For me, this is no longer a theoretical o theological discussion but a discussion that forgets to take seriously my friends. Why are our leaders no t looking for a solution that is true to Anglican Heritage that has managed to shift our cosmology and anthropology (admittedly with difficulty) many times over the past few centuries? (Does anyone remember Essays and Reviews?) These days, at least in the American context, whenever I hear someone saying they are ‘traditionalist’ I hear them saying that they do not approve of the inclusion of gay and lesbian christens in the life of the church.
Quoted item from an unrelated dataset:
Computed values

We ran LAK on r²SCAN geometries on an O atom (bonded to 1 In, 1 Ga and 2 Zn; 3.85 Å from the defect) at interstitial H (charge -1; as H on metal; nearest metals Zn at 1.7 Å, Zn at 1.9 Å, In at 2.2 Å, Ga at 2.7 Å and Ga at 3.1 Å) in amorphous InGaZnO4 (cooled at 3 K/ps) (remark: such values missed their lab check; a learned potential made the glass; usually not the lowest form at this charge; includes a lasting rearrangement of the glass) and found that its ¹⁷O NMR quadrupolar coupling parameter C_Q is 2.44 MHz.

I believe that traditional Anglicanism has made room for Christians who take seriously such things as the insights and effects of Galileo and Darwin, Einstein and the new physics, and sociological/psychological research and practice in any number of areas of our common life.

I hope that General Convention thinks first about the human effect on many of our members of continuing to tell them that they are ‘not quite really OK in the eyes of their church’ and declines to continue to be willing to sacrifice them on the altar of an idolatrous vision of unity as uniformity of thought and action. Unity is to be found in our common transformation into the image of Christ around the Table of the Lord open to all the baptized (and perhaps even to those desirous of baptism) and our growth towards the creeds.

Tuesday, May 5, 2009


May 5, 2009

So the fourteenth meeting of the Anglican consultative council is underway. Two things seem to have happened thus far. One is that Henry Orombi, Archbishop of Uganda has attempted to seat the chief operating officer of the American Anglican Council, the Rev’d J. Philip Ashey, as a delegate from Uganda. (The AAC for those who get confused by the acronyms and initials is one of the conservative groups in America who leaders appear to be based in Atlanta when not on airplanes.) I was in at least two small clergy groups at various conferences in the Diocese of Virginia with Philip Ashey who was then serving at the Church of the Apostles in Fairfax, VA, which is now part of the CANA group of churches. I remember him as engaging and thoughtful. He received some (mostly negative) press recently when he compared the AAC to the American special forces who go behind enemy lines and blow things up, quickly pointing out that what he is blowing up are ‘principalities and powers’. (http://www.livingchurch.org/news/news-updates/2009/4/3/aac-official-canterburys-recognition-unlikely) The ACC, through the Secretary-General has declined to support this move by Archbishop Orombi and his friends.

The opening matter of substance has been the introduction of the Ridley (“best possible”) draft of the proposed Anglican Covenant (http://www.aco.org/commission/covenant/ridley_cambridge/draft_text.cfm) which is being introduced with a resolution that it be sent to the provinces for response. The chair of the committee producing the document is Archbishop Drexel Gomez who has said that it is “now or never” for the Anglican Communion. There has apparently been some debate about how long it will take for provinces to respond. Those who see the covenant as a way of reining in provinces that are moving toward the full inclusion of GLBT people would like to see something approved soon. Others (such as The Episcopal Church) would like a proper amount of time to consider and respond to the proposal through General Convention. That means either crafting some kind of rather hurried response that will not have been digested by the province as a whole this summer, or waiting until the next convention three years from now. Apparently some other provinces would like even more time. I support our Presiding Bishop in her thinking that doing something this summer will not reflect the broad consideration of the church in the form of classes and discussions at parochial and diocesan meetings.